OSM(Valhalla and Overpass) docker services are stopped abruptly

Akhendra · February 2, 2024, 9:17am

Hello Team,
My OSM docker services are stopped abruptly in my aws ec2 machine. I hosted the valhalla and overpass services for North America, Asia and Europe continents.
The ec2 machine configuration is 8 vCPU, 64GB RAM, 1 x 1875 AWS Nitro SSD, Up to 12 Gbps Network Bandwidth and Up to 10 Gbps EBS Bandwidth.

These services are working fine when requesting for less GPS data(~1000-5000 GPS) but when requesting through batch jobs where the GPS points are more than 5000 then all the docker services are stopped abruptly.

Please help me how to overcome this issue?
Do I need to increase my system configuration ? or else Is there any cleaning procedure which can clean the memory after every request to these services?

Regards,
Akhendra

ImreSamu · February 2, 2024, 11:32am

It’s difficult to determine the root of the problem with the information provided. More details are needed:

As mentioned, reviewing the logs is necessary.
It’s important to monitor where the bottleneck lies
- is it ‘Valhalla’ or the ‘overpass services’?
What is meant by ‘requesting through batch jobs’?
- How many requests do the services receive in parallel?
- Is it through a custom script?
- It’s possible to introduce a delay ?

Additional note:

Having 8 vCPUs allows for approximately 6-7 parallel job queries, ideally.

Either the job needs to be rewritten to avoid overloading the system (by limiting queries)
or more capacity is required for the server.
- ( In a cloud environment, starting and testing 4-5 new EC2 instances is not difficult. )

In summary, more information is required.

For testing purposes, I would place Valhalla on one machine and the Overpass Service on another.

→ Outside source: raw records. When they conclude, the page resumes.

compound; case; functional; remark; result
α-quartz SiO₂(0001) surface with 9.7 geminal OH groups per nm²; "etch step (*O)SiCl3 + HCl(g) + H2O(g) → *OH + H2O(g) + SiCl4(g) (HCl breaking the last Si-O back bond, with H2O as the proton's relay; once the site has reacted with 1 HCl), 1.44 nm² cell"; r²SCAN+rVV10; a lower adsorbed state, with the proton already passed, may exist; "change in zero-point energy from the adsorbed reactant to the transition state -0.11 eV; zero-point vibrational energy (ZPVE) correction to the coadsorption energy of the two unreacted molecules 0.15 eV"
(111) face of silicon capped with hydrogen atoms; "reaction Si3H8(g) + H* → SiH3* + Si2H6(g) (exchange with a surface group; the molecule's Si atom gives one of its own H atoms to the leaving group, and takes the surface's) at a surface Si atom, 1.15 nm² cell"; r²SCAN+rVV10; -; "difference in zero-point energy between the transition state and the adsorbed state -0.05 eV; zero-point correction to E_TS, with the separated reactants as the zero of energy -0.03 eV; ZPE contribution to the adsorption energy of the precursor state before reaction 0.02 eV; zero-point correction to ΔE_rxn, from the separated reactants to the separated products 0.00 eV"
otherwise H-covered Si(001)-2×1; reaction Si2H6(g) → Si2H5* + H* (dissociative adsorption) at the two atoms of one dimer (bare Ge and bare Ge), 2.36 nm² cell; r²SCAN+rVV10; -; "difference in zero-point energy between the transition state and the adsorbed state -0.03 eV; zero-point correction to E_TS, with the separated reactants as the zero of energy 0.00 eV; ZPE contribution to the adsorption energy of the precursor state before reaction 0.03 eV; change in zero-point energy from the separated reactants to the product 0.04 eV"
chlorinated α-Al2O3(0001), with 5.1 terminal Cl and 5.1 bridging OH per nm²; etch step *AlCl + HCl(g) → *AlCl-Cl + H (on 1 Cl) (HCl splitting its H-Cl bond), 1.37 nm² cell; r²SCAN+rVV10; -; "change in zero-point energy from the adsorbed reactant to the transition state -0.06 eV; ZPE correction to E_TS (referenced to the separated reactants) -0.02 eV; zero-point contribution to the adsorption energy of the reactant 0.04 eV"
amorphous InGaZnO₄ with 6.9 OH/nm²; "reaction O-H* + O-AlMe2* → (O)2AlMe* + CH4 (later ligand exchange; following O-H* + AlMe3 → O-AlMe2* + CH4; the grafted Al is bonded to one O and one OH of the surface), 1.16 nm² cell"; r²SCAN+rVV10; one patch of a glass that a learned potential made; "ZPE contribution to the activation energy -0.07 eV; zero-point vibrational contribution to the energy of reaction to the separated products -0.01 eV"
β-Si₃N₄ (0001) surface with NH₂ and NH densities of 6.0 and 6.0 nm⁻², respectively; "reaction N-HfCl3* + N2H4 → N-HfCl2(NHNH2)* + HCl (co-reactant's ligand exchange; following N-H* + HfCl4 → N-HfCl3* + HCl; the grafted Hf is bonded to one N and three NH2 of the surface), 1.50 nm² cell"; r²SCAN+rVV10; -; "zero-point correction to the activation barrier (from an intermediate) -0.13 eV; zero-point correction to E_TS, with the separated reactants as the zero of energy -0.06 eV; ZPE contribution to the adsorption energy of the precursor state before reaction 0.06 eV; zero-point correction to ΔE_rxn, from the separated reactants to the separated products -0.11 eV"
hydrogen-passivated germanium (001) 2×1 surface at +1.5% strain parallel to the surface; reaction H* + H* → H2(g) (recombinative desorption) with one atom from each of two neighbouring top atoms that aren't dimerised (GeH-H and GeH-H), 2.64 nm² cell; r²SCAN+rVV10; -; "ZPE contribution to the activation energy -0.14 eV; zero-point vibrational contribution to the energy of reaction to the separated products -0.13 eV"
AlN(10-10) surface with every top-layer Al capped by one NH₂ and every top-layer N capped by one H; "reaction N-AlCl2* + H → N-AlCl* + HCl (ligand's removal by a hydrogen atom; following N-H* + AlCl3 → N-AlCl2* + HCl; the grafted Al is bonded to one N and two NH2 of the surface), 0.93 nm² cell"; r²SCAN+rVV10; -; "difference in zero-point energy between the transition state and the adsorbed state 0.06 eV; zero-point correction to E_TS, with the separated reactants as the zero of energy 0.11 eV; ZPE contribution to the adsorption energy of the precursor state before reaction 0.04 eV; zero-point correction to ΔE_rxn, from the separated reactants to the separated products 0.13 eV"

This way, it would be easier to identify where the problem lies and which machine needs upgrading.

If you cannot control the job requests, I would also consider implementing a ‘rate limit’. However, this would require operating some form of a proxy server in front, which complicates the service.

EDIT:

or else Is there any cleaning procedure which can clean the memory after every request to these services?

These are specific questions, and if you don’t find answers here, you should post them in the GitHub repositories of Valhalla and Overpass Service.
My experience is mainly with Valhalla. Unfortunately, it’s very easy to overload and not easy to fine-tune. Furthermore, different versions of Valhalla can behave differently. It might be necessary to test even the latest ‘master’ version. It’s also advisable to review the Valhalla configuration. …

Akhendra · March 26, 2024, 5:19am

As you recommended, I have placed the valhalla and overpass in separate EC2 machines with the same configuration. If I face the same issue again then I will come to know which one causes the issue.
Thank you ImreSamu